I mixed the rule entry and route entry these days. And with your help I can
separate them now.

When first time I find the rt->dst.error return directly issue, I was testing
ip rule actually.

e.g.
+ ip netns exec client ip -6 rule add to 2003::1/64 table 100 unreachable
+ ip netns exec server ip -6 rule add to 2001::1/64 table 100 prohibit
+ ip netns exec client ip -6 route get 2003::1
RTNETLINK answers: Network is unreachable
+ ip netns exec client ip -6 route get 2001::1
RTNETLINK answers: Permission denied

After check I thought we returned net->ipv6.ip6_null_entry /
net->ipv6.ip6_blk_hole_entry in function fib6_rule_action().
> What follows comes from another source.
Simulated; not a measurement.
{"subject": "a clean grain boundary", "material": "CoSi2 (fluorite)", "boundary": "Σ51 (551)[1-10] symmetric tilt boundary", "method": "Plane-wave PAW DFT in our DFT code, at 0 K, without vibrations or spin–orbit coupling. The cell is a periodic bicrystal of 102 atoms, with two equivalent boundaries about 13 Å apart. r²SCAN relaxed its atoms (to 0.01 eV/Å, from a shaken start in place of the program's test for saddles) and its third vector, with the other two held at r²SCAN's bulk lattice. The boundary's energy is the bicrystal's excess over the perfect crystal, on the same k-points in the plane. The work of separation is the energy to part one boundary into two faces in the same repeat, so it has no plastic work and no larger reconstruction. The faces are as the cut leaves them, and may keep part of the boundary. r²SCAN relaxed the faces on a coarser mesh, and their energy is on the bicrystal's. The values in PBEsol and RPBE are single points on r²SCAN's structures, scaled evenly to each method's own bulk volume. The bicrystal's mesh has 72 k-points, a Gaussian smearing of 0.15 eV is extrapolated to none, and the smooth cutoff's middle is 510 eV in r²SCAN, 450 eV in PBEsol and 450 eV in RPBE. The search for lower electronic states was on for these energies.", "search": "Potentials only proposed the structures. 1,192 trials, many with annealing, varied the grains' slide and the boundary's number of atoms, in repeats of up to 2 coincidence cells, at the crystal's own composition. Most ran on the learned potential NEP89, and the learned potential PET-MAD ranked the best. The first two searches, which were independent, ended on the same energy. r²SCAN relaxed 5 candidates, and this is the lowest that ended soundly, or the simplest within 0.003 J/m² plus 0.7% of it. The cut is the weakest that the potential found among 97 flat and wavy ones, with the two weakest compared in r²SCAN.", "lab_check": "Our energies of conducting compounds' boundaries have no lab check, as we found no usable measurement.", "our_tests": "These are of samples from all our crystals. Of 62 boundaries searched again, about three times as long and from other seeds, 4 fell by 3 to 5% in energy and no other by over 1%. In 30, grains 1.7 times as thick changed the energy by 1.3% on average (at most 6.5%), and the excess volume by 0.03 Å (10% of its mean). In 11 others, chosen for their strained grains, grains 1.8 times as thick raised r²SCAN's energy by 2 to 15%. Relaxing 13 again, with no symmetry and the program's own tolerances and test for saddles, left 12 within 0.5%, while one grain of the other transformed. On six, VASP's r²SCAN was within 3% of our DFT code's in the work of separation, and in the energy within 4%, or 0.003 J/m² for a twin of 0.02.", "doubts": ["Some of these results are doubtful; see the notes after them."], "geometry": {"relation": "The upper grain is the lower one turned by 180° about the boundary's normal.", "disorientation_deg": 16.1, "lower_grain's_directions": {"x": "[1-10]", "y": "[1 1 -10]"}, "r²SCAN_lattice_constants_A": [5.316, 5.316, 5.316], "in_series": ["symmetric tilt about [1-10], at 163.9° (the tilt angle, which is 0° on (001))"]}, "boundary_energy_J_m2": {"r²SCAN": 0.989, "PBEsol": 0.946, "RPBE": 0.805}, "work_of_separation_J_m2": {"r²SCAN": 2.86, "PBEsol": 3.0, "RPBE": 2.22}, "agreement": "The methods agree on the sign of the boundary's energy, and span 19% of r²SCAN's value. The methods agree on the sign of the work of separation, and span 27% of r²SCAN's value.", "r²SCAN_form": {"about": "A bond joins unlike atoms within 2.88 Å, so any between like atoms go uncounted. An atom is disturbed if its nearest shells, of twelve or more atoms, lie, as a root mean square, over a tenth of the shortest bond from their places in either grain. A hole's radius is the distance from its middle to the nearest nucleus. Counts are for one boundary.", "excess_volume_A3_per_A2": 0.02, "repeat_in_coincidence_cells": 1, "repeat's_area_A2": 50.4, "the_boundary's_plane_is": "no mirror or glide plane", "disturbed_atoms_per_nm2": 71.4, "net_bonds_missing_per_nm2": 5.9, "bonds_cut_in_separation_per_nm2": 13.9, "shortest_distances_A": {"bicrystal": {"Co–Co": 2.89, "Co–Si": 2.21, "Si–Si": 2.33}, "bulk": {"Co–Co": 3.76, "Co–Si": 2.3, "Si–Si": 2.66}}, "roomiest_hole's_radius_A": {"bicrystal": 2.39, "bulk": 2.3}}, "r²SCAN_sites": {"about": "The 12 most disturbed of the boundary's unlike sites, and then the bulk's.", "columns": ["element", "height_over_the_boundary_A", "in_each_repeat", "bonds", "shortest_bond_A", "mean_bond_A", "voronoi_volume_A3", "bader_charge_e"], "rows": [["Si", -0.62, 1, 3, 2.32, 2.34, 15.1, 0.35], ["Si", -0.35, 1, 4, 2.22, 2.31, 14.4, 0.31], ["Co", -0.12, 1, 7, 2.22, 2.28, 11.4, -1.04], ["Co", 0.62, 1, 7, 2.21, 2.34, 12.1, -0.81], ["Si", -2.94, 1, 3, 2.23, 2.26, 14.6, 0.4], ["Si", 0.91, 1, 4, 2.24, 2.29, 12.7, 0.53], ["Co", -3.08, 1, 7, 2.21, 2.29, 11.7, -0.98], ["Si", -2.25, 1, 3, 2.28, 2.29, 15.4, 0.49], ["Si", -0.08, 1, 4, 2.25, 2.29, 12.4, 0.6], ["Si", -1.76, 1, 4, 2.21, 2.23, 12.3, 0.7], ["Si", 2.6, 1, 4, 2.21, 2.24, 12.4, 0.5], ["Co", 1.79, 1, 8, 2.27, 2.41, 12.0, -0.66], ["Co", "bulk", null, 8, 2.3, 2.3, 10.6, -1.16], ["Si", "bulk", null, 4, 2.3, 2.3, 13.5, 0.58]]}, "r²SCAN_other_forms": [{"repeat_in_coincidence_cells": 1, "boundary_energy_J_m2": 1.049, "excess_volume_A3_per_A2": -0.01}, {"repeat_in_coincidence_cells": 1, "boundary_energy_J_m2": 1.156, "excess_volume_A3_per_A2": 0.08}], "r²SCAN_structure": {"about": "The relaxed bicrystal, in Cartesian Å. One boundary lies at z = 12.68, and the other at about 0.", "cell": [[3.759, 0.0, 0.0], [1.879, 13.421, 0.0], [0.0, 0.0, 25.352]], "atoms": ["Co 3.76 13.30 0.62", "Si 1.88 12.00 0.91", "Si 1.88 8.59 1.59", "Si 1.88 5.99 1.74", "Co 3.76 1.86 1.79", "Si 1.88 3.34 1.80", "Co 3.76 7.39 1.85", "Si 1.88 0.87 2.60", "Si 3.76 11.83 2.67", "Co 1.88 10.55 2.72", "Si 3.76 9.28 3.12", "Si 3.76 5.97 3.56", "Co 1.88 4.70 3.63", "Si 3.76 3.43 3.78", "Si 3.76 1.00 4.27", "Co 3.76 13.18 4.50", "Si 1.88 11.86 4.64", "Si 1.88 9.26 4.86", "Co 3.76 7.87 4.86", "Si 1.88 6.49 5.21", "Si 1.88 3.83 5.71", "Co 3.76 2.51 5.94", "Si 1.88 1.22 6.25", "Si 3.76 12.08 6.53", "Co 1.88 10.73 6.60", "Si 3.76 9.43 6.67", "Si 3.76 6.85 7.03", "Co 1.88 5.52 7.25", "Si 3.76 4.18 7.51", "Si 3.76 1.49 8.03", "Co 1.88 0.14 8.34", "Si 1.88 12.25 8.36", "Si 1.88 9.77 8.71", "Co 3.76 8.47 8.71", "Si 1.88 7.17 8.85", "Si 1.88 4.49 9.25", "Co 3.76 3.16 9.59", "Si 1.88 1.87 9.74", "Si 3.76 12.57 10.43", "Co 1.88 11.29 10.50", "Si 3.76 9.95 10.55", "Si 3.76 7.43 10.75", "Co 1.88 6.16 10.85", "Si 3.76 4.94 10.91", "Si 1.88 2.14 12.05", "Si 1.88 12.55 12.32", "Co 3.76 3.41 12.55", "Si 1.88 10.10 12.56", "Co 3.76 8.81 12.59", "Si 1.88 4.75 12.60", "Si 1.88 7.47 12.66", "Co 1.88 0.12 13.29", "Si 3.76 1.43 13.59", "Si 3.76 4.83 14.26", "Si 3.76 7.43 14.42", "Co 1.88 11.56 14.47", "Si 3.76 10.08 14.48", "Co 1.88 6.03 14.52", "Si 3.76 12.55 15.27", "Si 1.88 1.59 15.35", "Co 3.76 2.87 15.39", "Si 1.88 4.14 15.79", "Si 1.88 7.46 16.24", "Co 3.76 8.72 16.31", "Si 1.88 9.99 16.45", "Si 1.88 12.42 16.94", "Co 1.88 0.24 17.18", "Si 3.76 1.56 17.32", "Si 3.76 4.16 17.53", "Co 1.88 5.55 17.54", "Si 3.76 6.93 17.89", "Si 3.76 9.59 18.39", "Co 1.88 10.91 18.62", "Si 3.76 12.20 18.93", "Si 1.88 1.34 19.21", "Co 3.76 2.69 19.27", "Si 1.88 4.00 19.35", "Si 1.88 6.57 19.71", "Co 3.76 7.90 19.93", "Si 1.88 9.24 20.19", "Si 1.88 11.93 20.70", "Co 3.76 13.28 21.01", "Si 3.76 1.17 21.04", "Si 3.76 3.65 21.38", "Co 1.88 4.95 21.39", "Si 3.76 6.25 21.52", "Si 3.76 8.94 21.92", "Co 1.88 10.26 22.27", "Si 3.76 11.55 22.41", "Si 1.88 0.85 23.10", "Co 3.76 2.13 23.17", "Si 1.88 3.47 23.23", "Si 1.88 5.99 23.42", "Co 3.76 7.27 23.52", "Si 1.88 8.49 23.59", "Si 3.76 11.28 24.73", "Si 3.76 0.87 25.00", "Co 1.88 10.01 25.23", "Si 3.76 3.32 25.24", "Co 1.88 4.61 25.27", "Si 3.76 8.67 25.27", "Si 3.76 5.95 25.33"]}, "notes_on_the_results": {"doubts": ["Some of our boundaries in this crystal become rich in Si, and push their spare Co into a fault or an interstitial site nearby, which their values then include. So one of another composition may be lower.", "Few or none of the search's random starts led straight to this form, so a lower one may well exist.", "The grains are distorted even in their middles (an atom's neighbours lie up to 0.20 Å from their places), so the two boundaries interact. In our tests that often left such an energy a few per cent too low, and at most 15%."]}, "run_times": ["search for the boundary's low forms, on the learned potential NEP89 (in LAMMPS) and the learned potential PET-MAD, 2 runs: 1,133 to 1,161 s each on 16 vCPUs (AMD EPYC).", "r²SCAN relaxation of the bulk, in our DFT code (3 atoms): 19 s on 16 vCPUs (AMD EPYC).", "r²SCAN relaxation of one form of the boundary, with single points of it and of the perfect crystal, in our DFT code, 4 runs (96 to 102 atoms): 333 to 768 s each on 16 vCPUs (AMD EPYC, Intel Xeon).", "r²SCAN relaxation of one form of the boundary, with single points of it and of the perfect crystal, in our DFT code (204 atoms): 483 s on 32 vCPUs (AMD EPYC).", "r²SCAN single points of the bicrystal and the perfect crystal, in our DFT code, 2 runs (102 atoms): 943 to 1,016 s each on 32 vCPUs (AMD EPYC).", "search for the weakest cut, on the learned potential PET-MAD (102 atoms): 110 s on 16 vCPUs (Intel Xeon).", "r²SCAN relaxation and single point of the cleaved cell, in our DFT code, 2 runs (102 atoms): 812 to 821 s each on 32 vCPUs (AMD EPYC).", "PBEsol relaxation of the bulk, in our DFT code (3 atoms): 15 s on 16 vCPUs (AMD EPYC).", "PBEsol single points of the bicrystal and the perfect crystal, in our DFT code (102 atoms): 618 s on 16 vCPUs (AMD EPYC).", "PBEsol single point of the cleaved cell, in our DFT code (102 atoms): 263 s on 32 vCPUs (AMD EPYC).", "RPBE relaxation of the bulk, in our DFT code (3 atoms): 15 s on 16 vCPUs (AMD EPYC).", "RPBE single points of the bicrystal and the perfect crystal, in our DFT code (102 atoms): 637 s on 16 vCPUs (AMD EPYC).", "RPBE single point of the cleaved cell, in our DFT code (102 atoms): 317 s on 32 vCPUs (AMD EPYC).", "r²SCAN single points of the bicrystal and the perfect crystal, in our DFT code (96 atoms): 1,008 s on 16 vCPUs (AMD EPYC)."]}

That's the reason I want to delete both rt->dst.error and
net->ipv6.ip6_null_entry check in patch v2 and v3.

Then with David's comments I realise we also need to take care about ip route
entrys.

my last mail's comment:
> Thanks for your explains. Now I know where I made the mistake. I mis-looked
> FR_ACT_UNREACHABLE to RTN_UNREACHABLE and thought we return rt =
> net->ipv6.ip6_null_entry in fib6_rule_action().

But then I fall in to the code logic and get lost... And thought
FR_ACT_UNREACHABLE and RTN_UNREACHABLE are not same. Today I re-check the
code and realise RTN_UNREACHABLE is defined in user space and FR_ACT_UNREACHABLE
is in kernel. Actually they are the same.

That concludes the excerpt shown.